**ACTION ITEM**
According to the gym story, how long did the narrator spend on the resistance bike?

***** EXERCISE TEXT *****

Nymph, In Thine Orisons Be All My Sins Remembered

I really fucking hate it when someone tries to bring me to Jesus just as I am gearing up for a set on the parallel footplate stack sled machine.

See, I had just one skinny hour in the middle of the afternoon today, on account a good regular client called and asked desperation if I had time for him in his hour of pain, so I whirled into the gym, knocked out my twenty minutes on the resistance bike, stretched, and hit the weight stations. Days like this you do not mess with things that need plates loaded. I was knocking out my second round, not as good as an angle press (see header) or a Smith squat say, but it will get you through, and this amiable white-polled geezer, not bad looking for seventy plus, tall, slightly stooped, mooched up on the other side of the footplate to ask about my stretch movements. Was it for the body problem I had? (Sadly, some days my old leg injury still means I carry a walking pole into the gym, inevitably when a low pressure system is bearing down; people must be fairly mindfucked to see me using a light cane and then jamming up a sled with ten wheels on it, but that’s their problem.) Yeah, I said, explaining about dance stretches and the proprietary workout I had lifted them from, while he nattered about his wife going to Curves (blergh) and then suddenly asked “Is the Bible ever a part of your thinking?”

No, I said, I am a Pagan on even numbered days and an agnostic on odd ones.

***** DATASET *****

Calculated properties

Ti4TaAl5 [P2/m] was studied in OFR2, where its electronic density of states near the Fermi level (within about 0.4 eV) equals 0.759 states/eV per atom.

A neutral In vacancy in UPdIn [P31m] (27-atom cell) was studied in rVV10, where its electronic density of states near the Fermi level (within about 0.4 eV) equals 1.838 states/eV per atom, its spin polarisation of the electronic states near the Fermi level equals 61.50 %, its M_tot per cell equals 21.84 μ_B and its maximum local spin moment equals 2.161 μ_B.

Ni incorporated on the Sn sublattice in CoSn2 [I4/mcm, no. 140] (doped with 6.25% nickel) was studied in TM, where its electronic density of states near the Fermi level (within about 0.4 eV) equals 0.685 states/eV per atom.

Within vdW-DF, a neutral vacancy on the La sublattice (site 1 of 3) in La3InO3 [C2/m, no. 12] (28 atoms per supercell) (remark: doubtful) is found to have an electronic density of states near the Fermi level (within about 0.4 eV) of 0.398 states/eV per atom.

Within hybrid DFT (HSE06), a neutral vacancy on the Se sublattice (next to 3 Zr) in LiZrMn2Se6 [P-3m1, no. 164] (30 atoms per supercell) is found to have an electronic density of states near the Fermi level (within about 0.4 eV) of 0.325 states/eV per atom, a spin polarisation of the electronic states near the Fermi level of 81.94 % and a maximum local spin moment of 4.077 μ_B.

A neutral Si-on-Au antisite (8-fold site) in CaAu6Si2 [P4/mmm] (36-atom cell) was studied in r2SCAN+SOC, where its electronic density of states near the Fermi level (within about 0.4 eV) equals 0.296 states/eV per atom.

Within DFT (PBEsol), Sn incorporated on the Tl sublattice in Hf2TlC MAX phase (site fraction 1/8) is found to have an electronic density of states near the Fermi level (within about 0.4 eV) of 0.249 states/eV per atom.

Neutral Ir on the Zn site (next to 10 Zn) in LaIrZn11 [P-1, no. 2] (26 atoms per supercell) was studied in DFT (PBEsol), where its electronic density of states near the Fermi level (within about 0.4 eV) equals 0.403 states/eV per atom.

Within DFT (PBEsol), a neutral vacancy on the La sublattice in SrLaPt2P2 [P63/mmc, no. 194] (36 atoms per supercell) is found to have an electronic density of states near the Fermi level (within about 0.4 eV) of 0.456 states/eV per atom.

Within DFT (r2SCAN), LaGe3 [R-3m] is found to have an electronic density of states near the Fermi level (within about 0.4 eV) of 0.455 states/eV per atom.

Within DFT (PBEsol), In incorporated on the Sn sublattice in Ni6SnSe2 [Cm, no. 8] (site fraction 1/4) is found to have an electronic density of states near the Fermi level (within about 0.4 eV) of 0.722 states/eV per atom.

Within HISS, L12 FePd3 [Pm-3m, no. 221] is found to have an electronic density of states near the Fermi level (within about 0.4 eV) of 0.366 states/eV per atom, a spin polarisation of the electronic states near the Fermi level of -31.30 % and a maximum local spin moment of 3.912 μ_B. Measurements on it find an ordered moment of 2.7 μB (Cu3Au type, for Fe).

Neutral interstitial O in Pt5Ag7 [Pm, no. 6] (36 atoms per supercell) was studied in hybrid DFT (HSE06), where its electronic density of states near the Fermi level (within about 0.4 eV) equals 0.331 states/eV per atom.

TaNbC2 [R3m] was studied in LAK, where its electronic density of states near the Fermi level (within about 0.4 eV) equals 0.326 states/eV per atom.

PtPd4Se8 [R-3m, no. 166] was studied in DFT (PBEsol), where its electronic density of states near the Fermi level (within about 0.4 eV) equals 0.428 states/eV per atom.

Within DFT (r2SCAN), Si substituting for N in K2N2F [P-1] (1 in 14) is found to have an electronic density of states near the Fermi level (within about 0.4 eV) of 0.370 states/eV per atom.

Ca incorporated on the Cr sublattice in C11b Cr2Al [I4/mmm, no. 139] (site fraction 1/18) was studied in TASK, where its electronic density of states near the Fermi level (within about 0.4 eV) equals 0.700 states/eV per atom.

Hf4Co2SnSb [P-1, no. 2] was studied in r2SCAN+rVV10, where its electronic density of states near the Fermi level (within about 0.4 eV) equals 0.650 states/eV per atom and its mixing energy relative to Hf2CoSn and Hf2CoSb in the P21/m structure equals 1.418 meV/atom.

Within DFT (r2SCAN), FePtCu [Imm2, no. 44] is found to have an electronic density of states near the Fermi level (within about 0.4 eV) of 0.492 states/eV per atom, a spin polarisation of the electronic states near the Fermi level of -44.14 % and a maximum local spin moment of 3.274 μ_B.

Within DFT (r2SCAN), neutral Ir on the Ca site in Sr2Ca6IrPd [Fm-3m, no. 225] (40 atoms per supercell) is found to have an electronic density of states near the Fermi level (within about 0.4 eV) of 0.689 states/eV per atom.

Mo incorporated on the W sublattice in Co2WSi2 [I4/mmm, no. 139] (site fraction 1/5) was studied in r2SCAN+rVV10+SOC, where its electronic density of states near the Fermi level (within about 0.4 eV) equals 0.653 states/eV per atom.

Within DFT (PBEsol), Pd5Te [C2/m, no. 12] is found to have an electronic density of states near the Fermi level (within about 0.4 eV) of 0.632 states/eV per atom.

Within DFT (r2SCAN), La3Co2Ni4 [C2/m, no. 12] is found to have an electronic density of states near the Fermi level (within about 0.4 eV) of 0.829 states/eV per atom.

Ag2CdAlTe4 [C2] was studied in DFT (r2SCAN), where its electronic density of states near the Fermi level (within about 0.4 eV) equals 0.520 states/eV per atom.

Within LDA+SOC, I incorporated on the S sublattice (site 2 of 3) in a sheet of MoVS3Se (doped with 16.7% iodine) is found to have an electronic density of states near the Fermi level (within about 0.4 eV) of 0.400 states/eV per atom.

Within DFT (r2SCAN), a neutral Sn vacancy in WMoSn [I4/mmm] (30-atom cell) is found to have an electronic density of states near the Fermi level (within about 0.4 eV) of 0.471 states/eV per atom.

Within DFT (PBEsol), Co35Sb [P-6m2, no. 187] is found to have an electronic density of states near the Fermi level (within about 0.4 eV) of 0.981 states/eV per atom, a spin polarisation of the electronic states near the Fermi level of -45.00 % and a maximum local spin moment of 1.673 μ_B.

Within hybrid DFT (HSE06), Be substituting for Ni in B2 NiAl [Pm-3m] (1 in 16) is found to have an electronic density of states near the Fermi level (within about 0.4 eV) of 0.283 states/eV per atom.

Within optPBE-vdW, TbRuGa3 [Pm-3m] is found to have an electronic density of states near the Fermi level (within about 0.4 eV) of 1.041 states/eV per atom, a spin polarisation of the electronic states near the Fermi level of -61.81 % and a maximum local spin moment of 5.724 μ_B.

Neutral Zn on the Ga site in Mg10Zn3Ga3 [P-62m, no. 189] (32 atoms per supercell) was studied in TASK, where its electronic density of states near the Fermi level (within about 0.4 eV) equals 0.321 states/eV per atom.

CaCo3Ga2 [P6/mmm, no. 191] was studied in DFT (r2SCAN), where its electronic density of states near the Fermi level (within about 0.4 eV) equals 0.645 states/eV per atom, its spin polarisation of the electronic states near the Fermi level equals -44.82 % and its maximum local spin moment equals 1.694 μ_B.

Within DFT (PBEsol), In incorporated on the Ge sublattice (5-fold site) in ThIr2Ge2 [Cmme, no. 67] (site fraction 1/12) is found to have an electronic density of states near the Fermi level (within about 0.4 eV) of 0.526 states/eV per atom.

*****

**SOLVED EXERCISE**
Twenty minutes.